Welcome to LEAPtionary, where we explain the concepts mentioned frequently in the entrepreneurship ecosystem. In the second series of LEAPtionary, we will examine the types of investment rounds. The stages and characteristics of investment rounds may differ by region.

Pre-Seed Stage: At the pre-seed stage, entrepreneurs often use their own savings and capital to develop their products and business ideas, or they may receive small amounts of investment from family & friends & friends. They may also receive mentoring, consulting and financial support from angel investors and private or state-funded accelerator and incubator programs. In the first article of the LEAPtionary series, we introduced angel investors, accelerator programs and incubators.

For startups, the pre-seed stage refers to the pre-revenue, pre-customer and even pre-market-product fit era. Although venture capital funds do not prefer to take part in this stage, they may support the success of entrepreneurs they know from previous ventures and circles, especially from business life, and they may prefer to join their journey with smart capital by getting involved in their success journey at an earlier stage.

Fun Fact: Northzone’s investment in Spotify’s success story is a suitable example of VCs taking risks and getting involved in the pre-seed stage when they find the right team and startup. Northzone VC fund manager Pär-Jörgen Pärson, who had previously worked with Spotify founders Daniel Ek and Martin Lorentzon at different companies, decided to invest in Spotify, which was deemed unlikely to succeed due to the state of the music industry at that time. Northzone had a 5% stake when Spotify went public at a valuation of $29.5 billion.

Seed Stage: At the seed stage, the entrepreneur seeks seed capital to realize their business idea. Angel investors and venture capital firms usually invest at this stage. In our country, companies that receive investment at the seed stage are expected to have acquired customers and generate revenue, while profitability may not be prioritized in the decision-making process depending on the investment thesis.
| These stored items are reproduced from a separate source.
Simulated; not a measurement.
{"formula": "RhIr2", "space_group": "P4/mmm", "property": "orbital make-up of the electronic states", "method": {"name": "r²SCAN, with Löwdin's projections of the states", "program": "our DFT code", "known_error": "In our tests on 61 crystals, our DFT code and VASP agreed within 0.05 eV on a centre and 1 point on a share nine times in ten, but another choice of orbitals often changes a share by 10 to 60% of itself, and typically moves a centre by 0.1 eV, or by 0.3 for an early metal's d and 0.7 for a metal's p."}, "notes": ["Our DFT code projects the states on free atoms' orbitals, made orthogonal by Löwdin's method, and our own script averages over energy, so counts and shares are approximate.", "A shell's centre is the mean energy of the middle 80% of its filled states, over all its element's atoms, and its marks are the means around their 10% and 90% points. Its count includes its share of the bonds, so a formally empty shell has one too.", "Energies are from the Fermi level, and states are counted down to −12 eV. A shell may have gaps between its marks, so its centre is a mean and needn't be a level. Weight in a distant band can pull a mark far out, and the centre too.", "Densities of states are of both spins, and are converged to about 5%, except beside narrow peaks and in dips. Those at the Fermi level are averaged over about 0.1 eV, so beside a steep edge they take in its tail.", "The rest of the states lies in shells that aren't named, such as most elements' outer s, or in no orbital, as between the atoms. Most metals' empty p shells aren't projected on, so their neighbours' counts and shares take in part of that weight.", "These states are calculated without spin–orbit coupling, which would split Ir 5d."], "caution": "The crystal's structure or ground state is in some doubt; see the notes after the results.", "values": {"filled_shells": {"Rh 4d": {"electrons_per_atom": 8.1, "centre_eV": -3.37, "lower_mark_eV": -6.1, "upper_mark_eV": -0.9}, "Ir 5d": {"electrons_per_atom": 7.8, "centre_eV": -3.87, "lower_mark_eV": -6.8, "upper_mark_eV": -0.9}}, "states_at_the_fermi_level_per_eV_per_atom": 0.98, "mean_states_per_eV_per_atom_in_ranges_from_the_fermi_level": {"−1.5 to 0 eV": 0.98, "−0.3 to 0 eV": 0.94, "0 to 0.3 eV": 1.1, "0 to 1.5 eV": 1.08}, "shares_at_the_fermi_level_percent": {"Ir 5d": 61, "Rh 4d": 34, "the rest": 5}, "states_at_the_fermi_level_per_eV_per_atom_of_its_element": {"Rh 4d": 1.0, "Ir 5d": 0.9}}, "structure": {"cell": {"a": 2.707, "c": 11.491}, "sites": [["Rh", "2g", 0, 0, 0.3344], ["Ir", "1a", 0, 0, 0], ["Ir", "1d", 0.5, 0.5, 0.5], ["Ir", "2h", 0.5, 0.5, 0.1663]], "relaxed_in": "r²SCAN", "starting_structure": "a calculated one from the Alexandria database"}, "ground_state": {"method": "r²SCAN", "program": "our DFT code", "energy_above_hull_meV_per_atom": 13, "magnetic_order": "none"}, "notes_on_the_results": {"notes": ["Within 1.5 eV of the Fermi level the density of states, per eV and atom and averaged over about 0.1 eV, is highest (1.47) at +0.60 eV. Within 1.5 eV of the Fermi level it is lowest (0.37) at the upper end of that range.", "The remaining notes are on the crystal's structure and ground state.", "The crystal lies 13 meV per atom above another structure of this formula, one from Alexandria in space group Immm."]}, "run_times": {"this_property": ["Our DFT code, r²SCAN single point with density of states (6 atoms, 507 k-points, 3,456-point k-mesh for the density of states): 41 s on 4 vCPUs (Intel Xeon)."]}}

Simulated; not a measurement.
{"formula": "Mg2ZnIn", "space_group": "P4/mmm", "property": "electric field gradients and quadrupole couplings", "method": {"name": "r²SCAN", "program": "dft", "known_error": "In our tests on 74 crystals, 83 quadrupole couplings of various elements lay typically 10% from the measured ones, and within 25% four times in five, though small ones can be far off."}, "notes": ["The gradients are for atoms at rest. Vzz is the tensor's principal value of largest size. A coupling is the size of eQVzz/h, for the isotope's tabulated quadrupole moment Q (Stone, IAEA, INDC(NDS)-0833, 2021).", "Spin–orbit coupling is left out, which can move the gradients at and beside In. In our tests it moved some heavy elements' by next to nothing, and Bi's in Bi₂Se₃ by over half."], "caution": "Some of these results are doubtful; see the notes after them.", "structure": {"cell": {"a": 3.167, "c": 8.028}, "sites": [["Mg", "2g", 0, 0, 0.2175], ["Zn", "1c", 0.5, 0.5, 0], ["In", "1d", 0.5, 0.5, 0.5]], "relaxed_in": "r²SCAN", "starting_structure": "a calculated one from the Alexandria database"}, "values": {"sites": {"Mg": {"Vzz_1e21_V_per_m2": 0.39, "asymmetry": 0.0, "isotope": "25Mg", "quadrupole_coupling_size_MHz": 1.88, "highest_NQR_line_MHz": 0.564}, "Zn": {"Vzz_1e21_V_per_m2": 0.12, "asymmetry": 0.0, "isotope": "67Zn", "quadrupole_coupling_size_MHz": 0.355, "highest_NQR_line_MHz": 0.106}, "In": {"Vzz_1e21_V_per_m2": -0.77, "asymmetry": 0.0, "Vzz_axis": "along c", "isotope": "115In", "quadrupole_coupling_size_MHz": 14.5, "highest_NQR_line_MHz": 2.41}}}, "ground_state": {"method": "r²SCAN", "program": "dft", "energy_above_hull_meV_per_atom": 55, "magnetic_order": "none"}, "notes_on_the_results": {"notes": ["At In, a coarser mesh of k-points changes the gradient by 7%.", "By Löwdin's projections, In's p orbital along the axis of Vzz holds 1.18 electrons, and the two across it 0.83 each on average. These counts move charge from anions to cations, so they compare only between sites with like neighbours, and to about 0.03 electron. In our tests such counts followed large changes of a gradient, but not always those of about 10%.", "At Mg and Zn, a coarser mesh of k-points may change the gradient by up to a quarter, or by 0.04 × 10²¹ V/m² where it is small."]}, "run_times": {"this_property": ["r²SCAN single point with electric field gradients (4 atoms, 12,500 k-points): 14 s on 16 vCPUs (AMD EPYC).", "r²SCAN single point with electric field gradients (4 atoms, 4,536 k-points): 20 s on 4 vCPUs (AMD EPYC).", "r²SCAN single point (4 atoms, 2,700 k-points): 18 s on 4 vCPUs (AMD EPYC).", "Together these used 6.3 vCPU-minutes."]}}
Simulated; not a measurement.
{"formula": "CdZn3Te4", "space_group": "P-43m", "property": "electric field gradients and quadrupole couplings", "method": {"name": "r²SCAN+rVV10", "program": "dft", "known_error": "In our tests on 74 crystals, 83 quadrupole couplings of various elements lay typically 10% from the measured ones, and within 25% four times in five, though small ones can be far off."}, "notes": ["The gradients are for atoms at rest. Vzz is the tensor's principal value of largest size. A coupling is the size of eQVzz/h, for the isotope's tabulated quadrupole moment Q (Stone, IAEA, INDC(NDS)-0833, 2021).", "Spin–orbit coupling is left out, which can move the gradients at and beside Te. In our tests it moved some heavy elements' by next to nothing, and Bi's in Bi₂Se₃ by over half.", "The remaining notes are on the crystal's structure and ground state.", "The gap in r²SCAN+rVV10 is typically 20 to 30% too narrow, by our tests.", "With spin–orbit coupling a gap in r²SCAN+rVV10 is usually too narrow, so it needn't be nearer the real one than the gap without."], "structure": {"cell": {"a": 6.192}, "sites": [["Cd", "1a", 0, 0, 0], ["Zn", "3c", 0, 0.5, 0.5], ["Te", "4e", 0.2598, 0.2598, 0.2598]], "relaxed_in": "r²SCAN+rVV10", "starting_structure": "an ordered model of a disordered alloy, made by putting other elements into a structure from the Materials Project or the Crystallography Open Database and relaxing it with the learned potential PET-OMat"}, "values": {"sites": {"Cd": {"Vzz_1e21_V_per_m2": 0.0}, "Zn": {"Vzz_1e21_V_per_m2": -0.93, "asymmetry": 0.0, "Vzz_axis": "along ⟨100⟩", "isotope": "67Zn", "quadrupole_coupling_size_MHz": 2.73, "highest_NQR_line_MHz": 0.819}, "Te": {"Vzz_1e21_V_per_m2": -4.58, "asymmetry": 0.0}}}, "ground_state": {"method": "r²SCAN+rVV10", "program": "dft", "energy_above_hull_meV_per_atom": 11, "magnetic_order": "none"}, "notes_on_the_results": {"notes": ["Among the atoms of Zn, Vzz lies along 3 different directions."]}, "run_times": {"this_property": ["r²SCAN+rVV10 single point with electric field gradients (8 atoms, 256 k-points): 14 s on 4 vCPUs (AMD EPYC)."]}}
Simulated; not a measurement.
{"formula": "Rb3LiTc2O8", "space_group": "P-3m1", "property": "band gap", "method": {"name": "HSE06, without phonons or spin–orbit coupling", "program": "dft", "known_error": "In our one test on a magnet of a 4d or 5d metal HSE06's gap was about 2 eV wider than the measured one, and in 44 magnetic insulators of 3d metals it missed by 0.7 eV on average."}, "notes": ["Whether the gap is direct is judged in the zone of the magnetic cell, which is twice as large as the crystal's primitive cell and folds its bands.", "An atomic sphere holds only a third to three quarters of a 4d or 5d ion's spin.", "The remaining notes are on the crystal's structure and ground state.", "r²SCAN can choose the wrong magnetic order, or give one to a crystal that really has none."], "caution": "Some of these results are doubtful; see the notes after them.", "structure": {"cell": {"a": 5.965, "c": 7.815}, "sites": [["Rb", "1a", 0, 0, 0], ["Rb", "2d", "1/3", "2/3", 0.3412], ["Li", "1b", 0, 0, 0.5], ["Tc", "2d", "1/3", "2/3", 0.7689], ["O", "2d", "1/3", "2/3", 0.9919], ["O", "6i", 0.1739, 0.8261, 0.6837]], "relaxed_in": "r²SCAN", "starting_structure": "a calculated one from the Alexandria database"}, "values": {"band_gap_eV": 1.73, "gap_type": "indirect, but nearly direct", "least_direct_gap_eV": 1.74, "sizes_of_the_largest_moments_within_atomic_spheres_μB": {"Tc": 0.41}}, "ground_state": {"method": "r²SCAN", "program": "dft", "energy_above_hull_meV_per_atom": 51, "band_gap_eV": 0.31, "magnetic_order": "antiferromagnetic", "kind_of_order_is_decided_in_this_method": false}, "notes_on_the_results": {"notes": ["HSE06 can hold up moments and open a false gap in a compound of a 4d or 5d metal that is really a metal, as many ruthenates and molybdates are.", "The remaining notes are on the crystal's structure and ground state.", "The magnetic order is undecided, since the lowest states are too close to rank with confidence.", "A distortion to a lower symmetry strains the crystal by up to 1.2% and shifts atoms by up to 0.10 Å, which is averaged out in the structure that is given."]}, "run_times": {"this_property": ["HSE06 single point with band energies (28 atoms, 24 k-points, bands at 5 k-points, spin-polarised): 78 s on 32 vCPUs (Intel Xeon)."]}}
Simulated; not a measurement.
{"formula": "BaCO3", "space_group": "Pnma", "property": "relaxed structure and ground state", "method": {"name": "rev-vdW-DF2", "program": "VASP 6.6.1", "in_general": "The crystal is relaxed with density functional theory in VASP, a plane-wave PAW code, using rev-vdW-DF2, a nonlocal van der Waals functional, with spin. DFT starts from a learned potential's guess (PET-MAD or PET-OMat) where that lies near the starting structure, and from the starting structure too where the guess goes far. A few collinear magnetic orders are tried wherever a moment survives, and the relaxation keeps the starting symmetry unless such an order lowers it. All this is at 0 K, for perfectly ordered crystals, without zero-point energy, spin–orbit coupling or a Hubbard U. VASP gives the energies, forces and stresses, and our own optimiser moves the atoms and the cell, with the stress corrected for the finite cutoff."}, "structure": {"cell": {"a": 6.35, "b": 5.338, "c": 8.923}, "sites": [["Ba", "4c", 0.245, 0.25, 0.0835], ["C", "4c", 0.0844, 0.25, 0.7431], ["O", "4c", 0.0927, 0.25, 0.5977], ["O", "8d", 0.0843, 0.0394, 0.816]], "relaxed_in": "rev-vdW-DF2", "starting_structure": "a measured one from the Crystallography Open Database", "before_relaxation": {"space_group": "Pnma", "cell": {"a": 6.434, "b": 5.315, "c": 8.904}, "sites": [["Ba", "4c", 0.2456, 0.25, 0.0836], ["C", "4c", 0.0783, 0.25, 0.7444], ["O", "4c", 0.0894, 0.25, 0.5989], ["O", "8d", 0.082, 0.0399, 0.8168]]}}, "values": {"volume_Å3_per_atom": 15.12, "density_g_per_cm3": 4.33, "formation_energy_eV_per_atom": -2.405, "band_gap_eV": 4.35, "least_direct_gap_eV": 4.35, "magnetic_order": "none"}, "measured": ["Measured at an unlisted temperature: a = 6.434 Å, b = 5.315 Å and c = 8.904 Å (Antao and Hassan, The Canadian Mineralogist, 2009; COD 9013804). The relaxed volume is 0.7% smaller. In the measured cell, the relaxed fractional coordinates put every atom within 0.05 Å of its measured place."], "notes_on_the_results": {"notes": ["Relaxed BaCO₃: space group Pnma, 20 atoms in the primitive cell, 15.12 Å³ per atom, 4.33 g/cm³", "Neighbours: Ba has 9 O at 2.74 to 2.86 Å. C has 3 O at 1.30 Å. O1 has 1 C at 1.30 Å and 3 Ba (1 at 2.74 and 2 at 2.86 Å). O2 has 1 C at 1.30 Å and 3 Ba (1 at 2.75, 1 at 2.80 and 1 at 2.83 Å). The shortest Ba–C distance is 3.20 Å.", "Formation energy: −2.405 eV per atom, from bcc Ba (space group Im-3m), graphite (space group P6_3/mmc) and O₂ molecules.", "Magnetism: no moments survive from a start with parallel spins.", "Band gap (rev-vdW-DF2): 4.35 eV, direct, at Γ."]}, "run_times": {"this_calculation": ["VASP, rev-vdW-DF2 single point, 2 runs (20 atoms): 68 s (18 k-points, spin-polarised, light settings) and 1.8 min (72 k-points) on 32 vCPUs.", "The learned potential PET-OMat, finite-difference Hessian to precondition DFT's relaxation (20 atoms): 11 s on 4 vCPUs (Intel Xeon).", "VASP, rev-vdW-DF2 relaxation (20 atoms, 18 k-points, 3 steps): 2.2 min on 32 vCPUs (AMD EPYC).", "VASP, rev-vdW-DF2 single point with band energies (20 atoms, 36 k-points, bands at 83 k-points): 2.5 min on 32 vCPUs (Intel Xeon).", "Together these used 4.1 vCPU-hours."]}}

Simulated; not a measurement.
{"formula": "Ca3(BO3)2", "space_group": "P-1", "property": "Bader charges", "method": {"name": "r²SCAN, with Bader's analysis of the density", "program": "our DFT code", "known_error": "In our tests on over 100 crystals, our DFT code's and VASP's mean charges of an element differed by 0.01 e in the median, and by about 0.3 e at most, in perchlorates, where our DFT code's match a calculation with all the electrons."}, "notes": ["A Bader charge is not an oxidation state: in a salt it's usually smaller, and in an alloy it also counts how the atoms share the space.", "Our own script averages the atoms' charges, and gives any maximum of the density on a bond between two like atoms of a non-metal or metalloid to those atoms.", "The remaining notes are on the crystal's structure and ground state.", "The gap in r²SCAN is typically 20 to 30% too narrow, by our tests."], "values": {"mean_charges_e": {"Ca": 1.61, "B": 2.4, "O": -1.6}, "mean_basin_volumes_Å3": {"Ca": 11.7, "B": 1.5, "O": 14.9}}, "structure": {"cell": {"a": 4.981, "b": 5.34, "c": 6.057, "alpha": 112.2, "beta": 93.64, "gamma": 116.71}, "sites": [["Ca", "1a", 0, 0, 0], ["Ca", "2i", 0.2618, 0.4307, 0.6716], ["B", "2i", 0.3293, 0.7713, 0.2524], ["O", "2i", 0.2061, 0.9653, 0.3248], ["O", "2i", 0.2073, 0.5139, 0.3063], ["O", "2i", 0.4598, 0.1948, 0.8827]], "relaxed_in": "r²SCAN", "starting_structure": "a calculated one from the Alexandria database"}, "ground_state": {"method": "r²SCAN", "program": "our DFT code", "energy_above_hull_meV_per_atom": 59, "magnetic_order": "none"}, "notes_on_the_results": {"notes": ["The remaining notes are on the crystal's structure and ground state.", "The crystal lies 59 meV per atom above another structure of this formula, a measured one (COD 9007607) in space group R-3c."]}, "run_times": {"this_property": ["Our DFT code, r²SCAN single point with Bader charges (11 atoms, 336 k-points): 8 s on 16 vCPUs (AMD EPYC)."]}}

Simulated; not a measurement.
{"formula": "Rh2CrIn", "space_group": "Fm-3m", "property": "altermagnetism and spin splitting", "method": {"name": "r²SCAN", "program": "dft", "known_error": "Its classing of a given order agreed with a second analysis for all 137 antiferromagnets in our tests, so it is as sure as the calculated order and structure."}, "notes": ["In the calculated order, spins are opposed in half of the Cr–Cr pairs at 4.41 Å and in all at 6.24 Å. The real crystal's pattern can be another.", "The remaining notes are on the crystal's structure and ground state.", "r²SCAN puts the magnetic metals Cr, Fe and Co too low in energy beside many of their compounds, so one that has been made can seem unstable, most of all where that element is among its competing phases.", "r²SCAN can give a metal moments that are too large, or that the real one lacks, and can choose the wrong order."], "structure": {"cell": {"a": 6.242}, "sites": [["Rh", "8c", 0.25, 0.25, 0.25], ["Cr", "4a", 0, 0, 0], ["In", "4b", 0.5, 0.5, 0.5]], "relaxed_in": "r²SCAN", "starting_structure": "a calculated one from the Alexandria database"}, "values": {"is_altermagnet": false, "largest_spin_moment_within_a_sphere_μB": 3.16}, "ground_state": {"method": "r²SCAN", "program": "dft", "energy_above_hull_meV_per_atom": 17, "magnetic_order": "antiferromagnetic"}, "notes_on_the_results": {"notes": ["It isn't an altermagnet, since a translation takes one spin's atoms to the other's, which makes the two spins' bands the same at every k-point. None of the orders that were searched is one."]}}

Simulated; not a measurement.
{"formula": "SrNiN3", "space_group": "C2/m", "property": "electronic permittivity and Born charges", "method": {"name": "HSE06 perturbation theory, with the ions held, on the structure from r²SCAN", "program": "dft", "known_error": "In our tests of HSE06 on 19 crystals without moments, the electronic permittivity was typically 2% from the measured one, and at worst 35% too low."}, "notes": ["The indices and the reflectance, at normal incidence, hold well below the gap and above the vibrations, and the polarisability is by Clausius and Mossotti's relation. A single permittivity is a mean over directions, and the single index and the reflectance follow from the mean electronic permittivity. The principal indices are listed lowest first, and the birefringence is their spread.", "Tensors have x along a and y in the plane of a and b, and a Born tensor is that of the atom at its site's listed position, with a row for each direction of the field. An element's sites are numbered in the structure's order.", "The structure's stability wasn't tested in HSE06."], "caution": "Some of these results are doubtful; see the notes after them.", "values": {"electronic_permittivity": 5.88, "refractive_index": 2.43, "principal_refractive_indices": [1.842, 2.139, 3.111], "birefringence": 1.268, "reflectance_below_the_gap": 0.173, "electronic_polarisability_Å3_per_formula_unit": 12.5, "electronic_permittivity_tensor": [[4.65, 0, 0.63], [0, 3.39, 0], [0.63, 0, 9.6]], "born_charges_e": [{"site": "Sr", "mean": 2.59, "tensor": [[2.85, 0, 0.19], [0, 2.53, 0], [0.19, 0, 2.38]]}, {"site": "Ni", "mean": -0.96, "tensor": [[0.03, 0, -0.31], [0, -0.4, 0], [-0.35, 0, -2.52]]}, {"site": "N1", "mean": -2.95, "tensor": [[-0.78, 0, -1.29], [0, -0.56, 0], [-1.27, 0, -7.51]]}, {"site": "N2", "mean": -1.68, "tensor": [[-2.87, 0, -0.02], [0, -1.58, 0], [0.26, 0, -0.58]]}, {"site": "N3", "mean": 3.0, "tensor": [[0.77, 0, 1.43], [0, 0.01, 0], [1.17, 0, 8.24]]}]}, "structure": {"cell": {"a": 11.387, "b": 4.079, "c": 7.509, "beta": 103.59}, "sites": [["Sr", "4i", 0.1753, 0, 0.3049], ["Ni", "4i", 0.4617, 0, 0.3515], ["N", "4i", 0.3531, 0, 0.9717], ["N", "4i", 0.375, 0, 0.5314], ["N", "4i", 0.3955, 0, 0.1268]], "relaxed_in": "r²SCAN", "starting_structure": "a calculated one from the Alexandria database"}, "ground_state": {"method": "r²SCAN", "program": "dft", "energy_above_hull_meV_per_atom": 58, "magnetic_order": "none"}, "notes_on_the_results": {"notes": ["Where the gap without exact exchange is narrow or closed, as it is here, HSE06's electronic permittivity can be far off.", "The remaining notes are on the crystal's structure and ground state.", "At its size, the gap in r²SCAN is typically 20 to 40% too narrow, by our tests, and can be under half the real one."]}, "run_times": {"this_property": ["HSE06 single point (10 atoms, 60 k-points): 8 s on 16 vCPUs (AMD EPYC).", "HSE06 DFPT permittivity and Born charges with their ground state (10 atoms, 60 k-points, further k-points of its own for the field's response): 49 s on 16 vCPUs (AMD EPYC).", "Together these used 15 vCPU-minutes."]}}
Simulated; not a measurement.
{"formula": "YRh6Sb4", "space_group": "P-6m2", "property": "Mössbauer parameters", "of": {"nucleus": "121Sb"}, "method": {"name": "r²SCAN", "program": "dft", "known_error": "In our tests its isomer shifts missed 16 measured ones by 0.5 mm/s on average, and its quadrupole couplings missed 83 measured ones of various elements, three of them Sb's, by 10% in the median."}, "notes": ["The parameters are for atoms at rest. Velocities are for the γ ray of 37.13 keV. The coupling is eQVzz, for the ground level's tabulated quadrupole moment Q of −543 mb (Stone, IAEA, INDC(NDS)-0833, 2021). A site's number counts its element's sites in the structure's order.", "The isomer shift is against InSb, from the density at the nucleus by a straight line that is fitted to the measured shifts of 16 sites. In our tests that line put InSb itself at +0.47 mm/s, and not at zero. How well it ranks similar crystals hasn't been tested.", "Spin–orbit coupling is left out, which can move the gradients at and beside Sb. In our tests it moved some heavy elements' by next to nothing, and Bi's in Bi₂Se₃ by over half.", "Where the asymmetry is near 1, the signs and Vzz's axis say little."], "values": {"sites": {"Sb1": {"isomer_shift_mm_per_s": 2.76, "quadrupole_coupling_mm_per_s": 1.6, "Vzz_1e21_V_per_m2": -3.65, "asymmetry": 0, "Vzz_axis": "along c"}, "Sb2": {"isomer_shift_mm_per_s": 2.16, "quadrupole_coupling_mm_per_s": -4.82, "Vzz_1e21_V_per_m2": 11.0, "asymmetry": 0.94, "Vzz_axis": "at right angles to c"}}, "mean_isomer_shift_mm_per_s": 2.31}, "structure": {"cell": {"a": 7.591, "c": 3.982}, "sites": [["Y", "1a", 0, 0, 0], ["Rh", "3j", 0.5346, 0.4654, 0], ["Rh", "3k", 0.1986, 0.8014, 0.5], ["Sb", "1c", "1/3", "2/3", 0], ["Sb", "3k", 0.8098, 0.1902, 0.5]], "relaxed_in": "r²SCAN", "starting_structure": "a calculated one, made by putting other elements into a structure from the Materials Project or the Crystallography Open Database and relaxing it with the learned potential PET-OMat"}, "ground_state": {"method": "r²SCAN", "program": "dft", "energy_above_hull_meV_per_atom": 0, "magnetic_order": "none"}, "notes_on_the_results": {"notes": ["By Löwdin's projections, Sb1's valence shell holds 1.49 s and 3.29 p electrons, of which the p orbital along the axis of Vzz holds 1.12 electrons, and the two across it 1.08 each on average; Sb2's valence shell holds 1.49 s and 3.36 p electrons, of which the p orbital along the axis of Vzz holds 1.06 electrons, and the two across it 1.15 each on average. These counts move charge from anions to cations, so they compare only between sites with like neighbours, and to about 0.03 electron. In our tests an imbalance of under 0.2 electron followed the gradient poorly. In a few test crystals an s electron was worth about −19 mm/s of shift, and a p electron +1."]}, "run_times": {"this_property": ["r²SCAN single point with electric field gradients (11 atoms, 1,296 k-points): 14 s on 16 vCPUs (AMD EPYC).", "r²SCAN single point with electric field gradients (11 atoms, 637 k-points): 39 s on 4 vCPUs (AMD EPYC).", "r²SCAN single point (11 atoms, 637 k-points): 52 s on 4 vCPUs (AMD EPYC).", "Together these used 9.8 vCPU-minutes."]}}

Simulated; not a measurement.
{"formula": "Na3PS4", "space_group": "P-42_1c", "property": "electric field gradients and quadrupole couplings", "method": {"name": "r²SCAN", "program": "dft", "known_error": "In our tests on 74 crystals, 83 quadrupole couplings of various elements lay typically 10% from the measured ones, and within 25% four times in five, though small ones can be far off."}, "notes": ["The gradients are for atoms at rest. Vzz is the tensor's principal value of largest size. A coupling is the size of eQVzz/h, for the isotope's tabulated quadrupole moment Q (Stone, IAEA, INDC(NDS)-0833, 2021). A site's number counts its element's sites in the structure's order.", "The remaining notes are on the crystal's structure and ground state.", "The gap in r²SCAN is typically 20 to 30% too narrow, by our tests."], "values": {"sites": {"Na1": {"Vzz_1e21_V_per_m2": -1.0, "asymmetry": 0.0, "Vzz_axis": "along c", "isotope": "23Na", "quadrupole_coupling_size_MHz": 2.51, "highest_NQR_line_MHz": 1.26}, "Na2": {"Vzz_1e21_V_per_m2": -0.93, "asymmetry": 0.18, "Vzz_axis": "at right angles to c", "isotope": "23Na", "quadrupole_coupling_size_MHz": 2.35, "highest_NQR_line_MHz": 1.18}, "P": {"Vzz_1e21_V_per_m2": 0.083, "asymmetry": 0.0}, "S": {"Vzz_1e21_V_per_m2": 19.5, "asymmetry": 0.08, "isotope": "33S", "quadrupole_coupling_size_MHz": 32.7, "highest_NQR_line_MHz": 16.4}}}, "structure": {"cell": {"a": 6.925, "c": 7.114}, "sites": [["Na", "2a", 0, 0, 0], ["Na", "4d", 0, 0.5, 0.0844], ["P", "2b", 0, 0, 0.5], ["S", "8e", 0.151, 0.1914, 0.3349]], "relaxed_in": "r²SCAN", "starting_structure": "a measured one from the Crystallography Open Database"}, "ground_state": {"method": "r²SCAN", "program": "dft", "energy_above_hull_meV_per_atom": 0, "magnetic_order": "none"}, "notes_on_the_results": {"notes": ["The remaining notes are on the crystal's structure and ground state.", "An estimate puts this formula's other structure higher. It rests on a stored DFT result in the DFT code's r²SCAN+rVV10, shifted by a fit to the scale of the DFT code's r²SCAN. Only the shift depends on a structure that a learned potential relaxed."]}, "run_times": {"this_property": ["r²SCAN single point with electric field gradients (16 atoms, 108 k-points): 16 s on 4 vCPUs (AMD EPYC)."]}}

Series A Stage: Startups seek larger amounts of investment in the series A stage. At this stage, investments are usually made by venture capital firms. In some cases, institutional investors and private equity funds may also be involved in Series A investments. Startups should seek a Series A round, when they have established their business plans, acquired global customers and defined go-to-market strategies for different markets.

Series B, Series C and Series D Stages: At Series B, C and D stages, venture capital firms, private equity firms and large-scale institutional investors usually invest in startups. In these stages, the startup receives larger amounts of investment for further growth and expansion. Exit strategies such as an initial public offering (IPO) or acquisition may also be options to raise funds.

Bootstrapping: This is when the entrepreneur funds the company’s operations without receiving any investment and giving away shares in the company. The entrepreneur uses the revenues from the company’s operations and personal financing.

Fun Fact: GoPro’s story is a good example of a bootstrapped startup. Before Foxconn invested $200 million, Nick Woodman ran his company’s operations using money borrowed from his mother, cash coming from selling his van when he moved in with his family, and his personal savings.